Be sure to check out some of the other features of bash_completion, particularly ssh and chkconfig.

4 Comments
I never considered how much time I waste typing complete hadoop commands until seeing this. Now, I can only image how much time I’ll save!
Grabbing this immediately! Thanks for sharing!
Thanks for the great tip! It is something I’ve always wished for, but never managed to put together.

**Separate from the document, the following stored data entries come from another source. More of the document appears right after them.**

r2SCAN+rVV10 run on ammonium metaarsenite (space group P21/c) finished: mean N Bader volume = 16.0 Å^3, mean H Bader volume = 2.3 Å^3, mean As Bader volume = 18.7 Å^3, mean O Bader volume = 15.0 Å^3
r2SCAN meta-GGA run on BaAlGe (space group P63/mmc) finished: mean Ba Bader volume = 29.7 Å^3, mean Al Bader volume = 16.9 Å^3, mean Ge Bader volume = 38.8 Å^3
r2SCAN meta-GGA run on Zr3NiAl2C (space group Fd-3m) finished: mean Zr Bader volume = 14.8 Å^3, mean Ni Bader volume = 22.9 Å^3, mean Al Bader volume = 14.6 Å^3, mean C Bader volume = 14.8 Å^3
r2SCAN meta-GGA run on Na3PO3Se (space group R3c) finished: mean Na Bader volume = 9.0 Å^3, mean P Bader volume = 5.1 Å^3, mean O Bader volume = 18.0 Å^3, mean Se Bader volume = 38.7 Å^3
r2SCAN meta-GGA run on Ta3RuRh2 (space group Imma) finished: mean Ta Bader volume = 13.7 Å^3, mean Ru Bader volume = 17.7 Å^3, mean Rh Bader volume = 17.6 Å^3
r2SCAN meta-GGA run on SrPt3Al5 (space group Cmcm) finished: mean Sr Bader volume = 19.6 Å^3, mean Pt Bader volume = 37.1 Å^3, mean Al Bader volume = 7.5 Å^3
r2SCAN+rVV10 run on Rb8SnO6 (space group P63cm) finished: mean Rb Bader volume = 26.9 Å^3, mean Sn Bader volume = 15.4 Å^3, mean O Bader volume = 20.8 Å^3
r2SCAN meta-GGA run on NdNi4Si (space group Cmmm) finished: mean Nd Bader volume = 17.4 Å^3, mean Ni Bader volume = 13.0 Å^3, mean Si Bader volume = 13.6 Å^3
r2SCAN meta-GGA run on Cr4As3 (space group Cm) finished: mean Cr Bader volume = 11.7 Å^3, mean As Bader volume = 22.3 Å^3
r2SCAN+rVV10 run on C4N4S3 (space group Pbcn) finished: mean C Bader volume = 9.3 Å^3, mean N Bader volume = 18.6 Å^3, mean S Bader volume = 19.4 Å^3
r2SCAN meta-GGA run on YZn3 (space group Pnma) finished: mean Y Bader volume = 16.1 Å^3, mean Zn Bader volume = 18.7 Å^3
r2SCAN meta-GGA run on Hf3Ti2Pt3 (space group P63/mcm) finished: mean Hf Bader volume = 15.5 Å^3, mean Ti Bader volume = 10.1 Å^3, mean Pt Bader volume = 25.7 Å^3
r2SCAN meta-GGA run on ScZr2Co2 (space group P4/mbm) finished: mean Sc Bader volume = 13.7 Å^3, mean Zr Bader volume = 16.3 Å^3, mean Co Bader volume = 21.2 Å^3
r2SCAN+rVV10 run on La3AgN (space group Pnma) finished: mean La Bader volume = 25.4 Å^3, mean Ag Bader volume = 36.9 Å^3, mean N Bader volume = 15.7 Å^3
r2SCAN meta-GGA run on HfRu5Al4 (space group P4/mmm) finished: mean Hf Bader volume = 11.9 Å^3, mean Ru Bader volume = 21.4 Å^3, mean Al Bader volume = 5.4 Å^3
r2SCAN meta-GGA run on Ta2RhIrGe2 (space group Pm) finished: mean Ta Bader volume = 14.5 Å^3, mean Rh Bader volume = 19.8 Å^3, mean Ir Bader volume = 22.6 Å^3, mean Ge Bader volume = 17.2 Å^3
r2SCAN+rVV10 run on BaPdAgSb2 (space group I-4m2) finished: mean Ba Bader volume = 26.9 Å^3, mean Pd Bader volume = 22.8 Å^3, mean Ag Bader volume = 21.2 Å^3, mean Sb Bader volume = 28.5 Å^3
r2SCAN meta-GGA run on CuSeF (space group Pmn21) finished: mean Cu Bader volume = 10.8 Å^3, mean Se Bader volume = 21.8 Å^3, mean F Bader volume = 12.7 Å^3
r2SCAN+U run on BaSr3Co4O12 (space group P1) finished: mean Ba Bader volume = 21.8 Å^3, mean Sr Bader volume = 16.7 Å^3, mean Co Bader volume = 6.6 Å^3, mean O Bader volume = 12.7 Å^3
r2SCAN meta-GGA run on Sr3Ag2In9 (space group Immm) finished: mean Sr Bader volume = 20.6 Å^3, mean Ag Bader volume = 24.5 Å^3, mean In Bader volume = 28.8 Å^3
r2SCAN meta-GGA run on HfTa2Co9 (space group R-3m) finished: mean Hf Bader volume = 13.5 Å^3, mean Ta Bader volume = 14.7 Å^3, mean Co Bader volume = 12.2 Å^3
r2SCAN meta-GGA run on Ta7Mo (space group Cmmm) finished: mean Ta Bader volume = 17.6 Å^3, mean Mo Bader volume = 18.2 Å^3
r2SCAN meta-GGA run on KZrVO5 (space group C2/c) finished: mean K Bader volume = 18.5 Å^3, mean Zr Bader volume = 10.4 Å^3, mean V Bader volume = 7.6 Å^3, mean O Bader volume = 16.6 Å^3
r2SCAN meta-GGA run on ZrFe2CP (space group Cmcm) finished: mean Zr Bader volume = 12.4 Å^3, mean Fe Bader volume = 10.3 Å^3, mean C Bader volume = 11.9 Å^3, mean P Bader volume = 15.7 Å^3
r2SCAN+U run on bismuth nickelate (space group R-3) finished: mean Bi Bader volume = 15.8 Å^3, mean Ni Bader volume = 9.3 Å^3, mean O Bader volume = 12.6 Å^3
r2SCAN meta-GGA run on Zr3FeGe3 (space group C2/m) finished: mean Zr Bader volume = 15.6 Å^3, mean Fe Bader volume = 13.9 Å^3, mean Ge Bader volume = 21.2 Å^3
r2SCAN meta-GGA run on Sc5MnIr6 (space group Immm) finished: mean Sc Bader volume = 9.3 Å^3, mean Mn Bader volume = 10.8 Å^3, mean Ir Bader volume = 22.8 Å^3
r2SCAN meta-GGA run on YCoIr2Ga4 (space group R-3m) finished: mean Y Bader volume = 15.9 Å^3, mean Co Bader volume = 11.4 Å^3, mean Ir Bader volume = 22.6 Å^3, mean Ga Bader volume = 13.9 Å^3
r2SCAN meta-GGA run on La2Ir2AsPO2 (space group P4mm) finished: mean La Bader volume = 19.2 Å^3, mean Ir Bader volume = 19.5 Å^3, mean As Bader volume = 20.6 Å^3, mean P Bader volume = 18.0 Å^3, mean O Bader volume = 13.2 Å^3
r2SCAN+U+rVV10 run on NaWBr6 (space group C2/c) finished: mean Na Bader volume = 10.8 Å^3, mean W Bader volume = 13.3 Å^3, mean Br Bader volume = 35.8 Å^3
r2SCAN meta-GGA run on AgZn4Ga5 (space group C2/m) finished: mean Ag Bader volume = 17.8 Å^3, mean Zn Bader volume = 15.0 Å^3, mean Ga Bader volume = 17.9 Å^3
r2SCAN meta-GGA run on YbTl (space group Pm-3m) finished: mean Yb Bader volume = 18.8 Å^3, mean Tl Bader volume = 36.0 Å^3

One thing I noticed: it appears your blog software might have eaten an ampersand because the lines like the following:
Seem to need 2>&- (2>ampersand-) to properly close stderr. Without the ampersand the shell seems gets confused (at least in my case on ubuntu 9.04 running bash 3.2.48(1)
I was shortcutting things as:
hals
hacat
harm (actually I was too chicken to make this one)
But your approach is way cooler.
@Drew: I don’t think the blog ate my ‘&’, but you’re right. The proper way to close STDERR is 2>&-. You could also do 2> /dev/null. We’re running CentOS and 2>- works, but I’m not sure why. Good catch!